◆ **WHAT IS BEING ASKED**: Using the text on Dimap/XML metadata, explain in one to three sentences how adopting Dimap/XML as a data interchange format between systems will allow interface maintenance costs to be reduced, and what the easy incremental evolution of metadata documentation provides.

◆ **PASSAGE**:
*** Begin section ***

Basic uses of Dimap/XML metadata: data interchange and catalog applications

 Spot Image will use Dimap not only for the publication of its spacemap products, but also for raw satellite scenes (time frame: SPOT5 launch). The required specific Dimap extensions have been integrated in the XML Schema. These evolutions will significantly reduce the burden of image import and metadata gathering.
 Dimap/XML will be used internally both as a data interchange format between systems and as a metadata storage format for cataloging purposes.
 Adopting Dimap/XML as a data interchange format between systems will allow interface maintenance cost reduction by integrating standard parsers into these systems. In addition, incremental evolution of metadata documentation is easily implementable, which provides high level production process traceability matching ISO-9000 requirements. Dimap/XML will also be required from Spot Image suppliers for quality control requirements.
 The catalog application will allow customers to extract the displayable part of a finished product before ordering it. XML allows easy development of self-contained product presentation sheets, using standard XSL processing. This approach will considerably reduce the burden of catalog system maintenance by replacing the current generation of specific, hard-coded dynamic HTML generation engines.
 

Advanced uses of Dimap/XML: on-the-fly product customization

 In a further step, we plan to store all technical metadata in XML, in order to support on-the-fly product generation for products requiring late customization. For example, a data store could hold all the raw satellite multi-temporal scenes over a given area in compressed format, along with the geometric models and the optimized mosaic paths as Dimap/XML metadata. When a customer orders a small extract, in a specific map projection, of a specific date range, with specific radiometric processing (e.g. enhanced linear networks by specialized filtering), then the on-line data server would use the stored metadata to apply all the necessary image processing steps to the selected portion, and ship the result over the Internet.

*** End section ***

◆ **DATASET ENTRIES**:
*** Begin section ***

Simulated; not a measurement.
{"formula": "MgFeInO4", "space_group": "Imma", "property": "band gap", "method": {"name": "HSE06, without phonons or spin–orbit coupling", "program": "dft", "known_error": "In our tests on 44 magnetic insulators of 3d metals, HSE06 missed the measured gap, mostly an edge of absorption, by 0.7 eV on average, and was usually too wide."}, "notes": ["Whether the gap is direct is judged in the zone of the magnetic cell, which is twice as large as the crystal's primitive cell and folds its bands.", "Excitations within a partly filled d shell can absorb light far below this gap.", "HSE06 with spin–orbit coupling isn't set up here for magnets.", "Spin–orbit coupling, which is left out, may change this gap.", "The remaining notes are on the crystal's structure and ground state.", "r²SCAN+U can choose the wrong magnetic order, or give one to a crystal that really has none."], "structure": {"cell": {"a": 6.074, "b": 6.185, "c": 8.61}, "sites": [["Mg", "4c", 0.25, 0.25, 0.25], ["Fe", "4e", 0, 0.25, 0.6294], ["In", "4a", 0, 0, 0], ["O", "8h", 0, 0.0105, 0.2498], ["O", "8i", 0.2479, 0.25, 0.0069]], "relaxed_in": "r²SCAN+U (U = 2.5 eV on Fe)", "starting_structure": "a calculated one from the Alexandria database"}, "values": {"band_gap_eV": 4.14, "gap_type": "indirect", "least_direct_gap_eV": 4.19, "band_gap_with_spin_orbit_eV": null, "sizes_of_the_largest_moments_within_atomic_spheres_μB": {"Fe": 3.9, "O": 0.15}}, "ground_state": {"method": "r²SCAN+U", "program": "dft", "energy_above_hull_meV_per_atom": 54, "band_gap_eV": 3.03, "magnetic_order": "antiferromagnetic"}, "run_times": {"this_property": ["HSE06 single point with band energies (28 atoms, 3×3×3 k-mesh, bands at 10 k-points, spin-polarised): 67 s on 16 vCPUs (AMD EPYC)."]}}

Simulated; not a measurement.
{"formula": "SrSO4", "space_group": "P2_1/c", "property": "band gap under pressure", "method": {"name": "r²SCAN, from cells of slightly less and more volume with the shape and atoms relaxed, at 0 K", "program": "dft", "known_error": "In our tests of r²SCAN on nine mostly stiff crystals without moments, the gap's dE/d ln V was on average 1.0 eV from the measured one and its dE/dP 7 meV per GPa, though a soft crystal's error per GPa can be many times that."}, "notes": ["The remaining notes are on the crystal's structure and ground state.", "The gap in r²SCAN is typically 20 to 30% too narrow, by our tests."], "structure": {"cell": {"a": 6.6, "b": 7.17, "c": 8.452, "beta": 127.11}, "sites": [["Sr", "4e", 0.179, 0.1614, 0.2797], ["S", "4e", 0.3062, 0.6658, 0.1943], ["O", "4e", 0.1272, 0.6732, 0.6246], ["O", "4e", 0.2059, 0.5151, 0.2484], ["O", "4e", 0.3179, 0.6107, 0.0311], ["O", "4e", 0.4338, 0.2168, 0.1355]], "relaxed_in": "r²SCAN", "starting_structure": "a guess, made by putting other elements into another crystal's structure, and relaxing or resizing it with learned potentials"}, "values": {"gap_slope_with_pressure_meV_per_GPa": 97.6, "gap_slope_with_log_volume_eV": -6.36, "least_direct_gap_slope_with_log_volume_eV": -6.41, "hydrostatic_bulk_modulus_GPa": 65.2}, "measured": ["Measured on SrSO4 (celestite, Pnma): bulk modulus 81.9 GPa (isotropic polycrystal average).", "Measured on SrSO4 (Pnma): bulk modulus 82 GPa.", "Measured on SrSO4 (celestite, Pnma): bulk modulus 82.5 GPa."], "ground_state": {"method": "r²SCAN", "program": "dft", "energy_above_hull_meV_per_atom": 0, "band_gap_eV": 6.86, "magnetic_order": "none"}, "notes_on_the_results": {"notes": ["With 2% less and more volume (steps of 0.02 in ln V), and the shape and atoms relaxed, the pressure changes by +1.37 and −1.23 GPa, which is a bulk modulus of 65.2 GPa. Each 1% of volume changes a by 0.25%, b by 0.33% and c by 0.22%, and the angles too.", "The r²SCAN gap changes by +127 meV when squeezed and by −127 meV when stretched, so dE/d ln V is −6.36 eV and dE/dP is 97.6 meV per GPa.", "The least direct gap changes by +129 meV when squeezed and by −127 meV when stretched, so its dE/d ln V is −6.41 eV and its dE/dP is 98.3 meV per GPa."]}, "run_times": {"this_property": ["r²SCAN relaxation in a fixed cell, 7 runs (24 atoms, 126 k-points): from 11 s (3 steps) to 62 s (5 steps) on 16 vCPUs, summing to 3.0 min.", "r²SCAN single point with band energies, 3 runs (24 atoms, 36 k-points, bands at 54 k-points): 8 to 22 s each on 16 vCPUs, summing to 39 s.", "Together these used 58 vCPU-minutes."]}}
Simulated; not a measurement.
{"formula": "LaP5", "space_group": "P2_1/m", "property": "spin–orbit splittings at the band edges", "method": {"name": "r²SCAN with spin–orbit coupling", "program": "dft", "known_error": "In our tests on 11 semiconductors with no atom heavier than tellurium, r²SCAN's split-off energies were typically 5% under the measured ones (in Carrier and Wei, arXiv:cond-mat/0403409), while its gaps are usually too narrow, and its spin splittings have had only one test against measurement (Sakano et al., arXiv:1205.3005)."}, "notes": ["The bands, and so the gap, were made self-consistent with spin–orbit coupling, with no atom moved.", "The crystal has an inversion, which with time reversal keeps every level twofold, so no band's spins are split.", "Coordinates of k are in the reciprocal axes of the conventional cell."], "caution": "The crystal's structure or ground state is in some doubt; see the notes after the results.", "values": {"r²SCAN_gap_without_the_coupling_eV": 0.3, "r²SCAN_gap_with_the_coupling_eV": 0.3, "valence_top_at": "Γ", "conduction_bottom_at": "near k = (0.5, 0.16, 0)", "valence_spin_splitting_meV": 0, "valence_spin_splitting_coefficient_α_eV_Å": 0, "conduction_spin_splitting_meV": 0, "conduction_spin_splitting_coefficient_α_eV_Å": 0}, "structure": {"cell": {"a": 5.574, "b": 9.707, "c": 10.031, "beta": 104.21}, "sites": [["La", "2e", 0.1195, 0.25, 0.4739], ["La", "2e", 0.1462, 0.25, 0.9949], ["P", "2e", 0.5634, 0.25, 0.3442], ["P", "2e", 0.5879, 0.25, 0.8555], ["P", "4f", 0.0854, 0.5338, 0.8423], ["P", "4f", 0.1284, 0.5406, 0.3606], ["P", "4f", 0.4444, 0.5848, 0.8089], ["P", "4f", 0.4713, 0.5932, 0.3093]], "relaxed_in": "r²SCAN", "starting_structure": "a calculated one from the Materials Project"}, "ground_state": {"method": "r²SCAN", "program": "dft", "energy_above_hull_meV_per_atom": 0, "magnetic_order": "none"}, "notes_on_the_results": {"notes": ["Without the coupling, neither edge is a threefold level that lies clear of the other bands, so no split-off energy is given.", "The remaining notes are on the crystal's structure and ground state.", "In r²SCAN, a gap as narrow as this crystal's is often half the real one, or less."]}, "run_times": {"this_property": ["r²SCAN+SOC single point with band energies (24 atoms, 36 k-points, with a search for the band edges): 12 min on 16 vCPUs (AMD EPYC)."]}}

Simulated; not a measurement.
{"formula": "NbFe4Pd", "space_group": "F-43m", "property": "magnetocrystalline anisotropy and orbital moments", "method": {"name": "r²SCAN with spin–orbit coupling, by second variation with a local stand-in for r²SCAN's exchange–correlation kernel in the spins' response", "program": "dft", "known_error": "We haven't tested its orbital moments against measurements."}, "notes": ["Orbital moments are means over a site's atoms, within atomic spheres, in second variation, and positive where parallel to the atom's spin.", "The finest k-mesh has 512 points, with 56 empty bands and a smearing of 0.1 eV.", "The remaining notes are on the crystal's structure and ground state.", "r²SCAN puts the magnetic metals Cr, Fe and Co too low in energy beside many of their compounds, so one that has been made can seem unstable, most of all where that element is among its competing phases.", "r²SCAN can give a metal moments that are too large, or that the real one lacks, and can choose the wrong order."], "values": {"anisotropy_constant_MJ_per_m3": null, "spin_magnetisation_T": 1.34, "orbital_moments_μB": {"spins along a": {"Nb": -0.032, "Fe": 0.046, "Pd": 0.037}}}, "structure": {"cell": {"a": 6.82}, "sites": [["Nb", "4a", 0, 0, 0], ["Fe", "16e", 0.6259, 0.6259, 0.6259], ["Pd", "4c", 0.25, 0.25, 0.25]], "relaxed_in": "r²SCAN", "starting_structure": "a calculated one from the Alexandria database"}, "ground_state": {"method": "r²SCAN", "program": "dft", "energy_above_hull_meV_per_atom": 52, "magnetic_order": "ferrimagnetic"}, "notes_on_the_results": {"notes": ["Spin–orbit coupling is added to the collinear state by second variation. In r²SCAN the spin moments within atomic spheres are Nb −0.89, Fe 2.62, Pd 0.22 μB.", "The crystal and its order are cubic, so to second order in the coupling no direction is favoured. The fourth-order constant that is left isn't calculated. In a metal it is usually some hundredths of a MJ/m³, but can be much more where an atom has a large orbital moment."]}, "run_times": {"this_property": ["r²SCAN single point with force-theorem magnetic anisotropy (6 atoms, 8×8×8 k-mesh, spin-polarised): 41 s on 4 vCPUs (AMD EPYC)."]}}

*** End section ***

◆ **TASK RESULT**: Interface maintenance costs will go down because standard parsers are integrated into the systems. The easily implementable incremental evolution of metadata documentation provides high level production process traceability that matches ISO-9000 requirements.